What is required.
Using the records that appear below, write out exactly the lines from the one with "PET-MAD-S 1.6 (machine-learned" through the one with "r2SCAN run on NpNa5O6", keeping both end lines.

Stored items
______________________________

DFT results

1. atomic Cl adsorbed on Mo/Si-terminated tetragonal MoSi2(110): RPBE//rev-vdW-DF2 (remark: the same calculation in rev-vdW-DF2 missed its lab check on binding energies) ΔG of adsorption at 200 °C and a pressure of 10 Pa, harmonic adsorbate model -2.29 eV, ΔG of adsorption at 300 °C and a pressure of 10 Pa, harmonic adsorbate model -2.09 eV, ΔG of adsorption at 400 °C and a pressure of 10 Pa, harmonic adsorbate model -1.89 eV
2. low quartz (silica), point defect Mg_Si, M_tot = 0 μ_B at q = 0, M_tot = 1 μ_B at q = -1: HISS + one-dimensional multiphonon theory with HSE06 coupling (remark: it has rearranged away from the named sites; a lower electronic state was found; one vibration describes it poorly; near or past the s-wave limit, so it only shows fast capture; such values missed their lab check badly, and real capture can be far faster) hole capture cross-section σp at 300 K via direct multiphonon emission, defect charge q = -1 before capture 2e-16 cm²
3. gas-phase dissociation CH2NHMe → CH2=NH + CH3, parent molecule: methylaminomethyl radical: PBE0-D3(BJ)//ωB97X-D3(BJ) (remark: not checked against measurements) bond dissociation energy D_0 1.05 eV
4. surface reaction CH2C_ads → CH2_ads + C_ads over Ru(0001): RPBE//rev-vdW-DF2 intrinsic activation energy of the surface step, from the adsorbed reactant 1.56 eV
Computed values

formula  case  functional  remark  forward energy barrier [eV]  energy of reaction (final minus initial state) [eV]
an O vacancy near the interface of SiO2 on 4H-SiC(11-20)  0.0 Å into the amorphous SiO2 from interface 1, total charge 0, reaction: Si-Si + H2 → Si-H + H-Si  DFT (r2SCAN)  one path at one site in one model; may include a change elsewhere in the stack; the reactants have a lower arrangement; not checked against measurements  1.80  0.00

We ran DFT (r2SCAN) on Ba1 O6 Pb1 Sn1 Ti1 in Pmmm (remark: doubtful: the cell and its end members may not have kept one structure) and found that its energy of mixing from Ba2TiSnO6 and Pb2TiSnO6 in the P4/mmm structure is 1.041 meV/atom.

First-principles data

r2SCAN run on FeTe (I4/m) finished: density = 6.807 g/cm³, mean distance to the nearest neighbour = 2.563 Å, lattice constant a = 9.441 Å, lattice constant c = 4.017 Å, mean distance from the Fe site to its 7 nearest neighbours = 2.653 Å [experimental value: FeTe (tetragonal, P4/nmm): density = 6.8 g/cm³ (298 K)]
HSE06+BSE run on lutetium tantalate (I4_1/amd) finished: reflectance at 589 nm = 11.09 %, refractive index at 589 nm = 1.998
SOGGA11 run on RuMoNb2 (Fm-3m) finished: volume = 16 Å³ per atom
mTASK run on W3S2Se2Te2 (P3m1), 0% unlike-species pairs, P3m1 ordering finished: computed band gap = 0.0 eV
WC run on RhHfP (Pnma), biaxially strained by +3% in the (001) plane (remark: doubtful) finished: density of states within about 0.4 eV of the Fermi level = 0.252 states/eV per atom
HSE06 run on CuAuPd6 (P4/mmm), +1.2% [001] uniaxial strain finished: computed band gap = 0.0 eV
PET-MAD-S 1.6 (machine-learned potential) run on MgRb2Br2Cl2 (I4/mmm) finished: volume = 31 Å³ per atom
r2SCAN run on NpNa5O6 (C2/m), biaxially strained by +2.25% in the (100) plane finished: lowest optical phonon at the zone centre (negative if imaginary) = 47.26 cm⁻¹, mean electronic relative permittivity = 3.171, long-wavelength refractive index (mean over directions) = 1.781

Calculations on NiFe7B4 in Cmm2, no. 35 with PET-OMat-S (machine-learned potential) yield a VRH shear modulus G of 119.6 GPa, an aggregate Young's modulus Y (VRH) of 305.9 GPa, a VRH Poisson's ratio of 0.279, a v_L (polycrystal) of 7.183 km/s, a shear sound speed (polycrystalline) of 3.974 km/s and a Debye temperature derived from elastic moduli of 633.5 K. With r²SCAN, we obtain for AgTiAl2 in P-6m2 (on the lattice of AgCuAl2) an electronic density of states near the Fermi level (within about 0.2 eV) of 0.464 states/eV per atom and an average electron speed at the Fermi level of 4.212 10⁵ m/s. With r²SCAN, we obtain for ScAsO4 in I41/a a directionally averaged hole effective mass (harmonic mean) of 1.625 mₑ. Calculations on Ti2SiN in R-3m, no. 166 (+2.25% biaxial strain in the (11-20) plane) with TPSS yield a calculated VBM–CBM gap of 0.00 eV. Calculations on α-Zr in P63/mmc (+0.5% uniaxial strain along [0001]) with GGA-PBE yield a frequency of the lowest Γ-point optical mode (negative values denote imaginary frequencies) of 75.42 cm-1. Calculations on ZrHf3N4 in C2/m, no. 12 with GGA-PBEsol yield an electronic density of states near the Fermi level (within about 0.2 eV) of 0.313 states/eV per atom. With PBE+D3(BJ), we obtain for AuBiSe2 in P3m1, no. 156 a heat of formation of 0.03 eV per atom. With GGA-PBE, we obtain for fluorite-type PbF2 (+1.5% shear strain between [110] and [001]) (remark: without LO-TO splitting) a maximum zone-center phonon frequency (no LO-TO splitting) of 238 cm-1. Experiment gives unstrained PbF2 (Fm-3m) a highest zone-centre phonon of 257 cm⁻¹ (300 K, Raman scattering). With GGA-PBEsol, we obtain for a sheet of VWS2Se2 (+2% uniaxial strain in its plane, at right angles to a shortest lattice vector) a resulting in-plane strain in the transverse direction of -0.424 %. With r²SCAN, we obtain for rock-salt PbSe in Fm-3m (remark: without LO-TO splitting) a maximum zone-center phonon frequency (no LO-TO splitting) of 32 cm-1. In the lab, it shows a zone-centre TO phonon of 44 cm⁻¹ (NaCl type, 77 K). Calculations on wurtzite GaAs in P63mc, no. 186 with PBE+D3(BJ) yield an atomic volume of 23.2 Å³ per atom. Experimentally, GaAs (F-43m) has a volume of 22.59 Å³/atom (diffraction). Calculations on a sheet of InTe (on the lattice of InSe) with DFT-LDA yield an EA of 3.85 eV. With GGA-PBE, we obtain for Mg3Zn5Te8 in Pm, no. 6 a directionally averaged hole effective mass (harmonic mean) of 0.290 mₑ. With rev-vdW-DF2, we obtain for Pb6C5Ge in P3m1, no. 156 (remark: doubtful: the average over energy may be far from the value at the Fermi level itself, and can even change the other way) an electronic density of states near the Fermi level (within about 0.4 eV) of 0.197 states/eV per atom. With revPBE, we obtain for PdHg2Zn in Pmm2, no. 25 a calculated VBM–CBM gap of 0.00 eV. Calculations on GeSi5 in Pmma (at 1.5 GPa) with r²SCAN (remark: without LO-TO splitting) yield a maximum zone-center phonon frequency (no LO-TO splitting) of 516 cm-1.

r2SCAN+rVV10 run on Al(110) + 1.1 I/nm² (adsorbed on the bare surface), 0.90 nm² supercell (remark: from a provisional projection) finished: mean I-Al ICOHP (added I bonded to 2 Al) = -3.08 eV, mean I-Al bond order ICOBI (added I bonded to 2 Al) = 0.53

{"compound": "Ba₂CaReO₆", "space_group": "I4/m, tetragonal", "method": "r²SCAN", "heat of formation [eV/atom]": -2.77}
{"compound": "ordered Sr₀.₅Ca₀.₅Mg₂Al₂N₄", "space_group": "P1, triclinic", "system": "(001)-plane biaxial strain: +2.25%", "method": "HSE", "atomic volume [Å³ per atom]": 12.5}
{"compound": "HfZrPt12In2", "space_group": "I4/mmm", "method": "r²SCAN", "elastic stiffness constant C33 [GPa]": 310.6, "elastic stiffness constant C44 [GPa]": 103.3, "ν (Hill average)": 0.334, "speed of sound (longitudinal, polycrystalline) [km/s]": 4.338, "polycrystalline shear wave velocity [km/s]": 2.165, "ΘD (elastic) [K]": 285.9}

______________________________

Exercise solution.
PET-MAD-S 1.6 (machine-learned potential) run on MgRb2Br2Cl2 (I4/mmm) finished: volume = 31 Å³ per atom
r2SCAN run on NpNa5O6 (C2/m), biaxially strained by +2.25% in the (100) plane finished: lowest optical phonon at the zone centre (negative if imaginary) = 47.26 cm⁻¹, mean electronic relative permittivity = 3.171, long-wavelength refractive index (mean over directions) = 1.781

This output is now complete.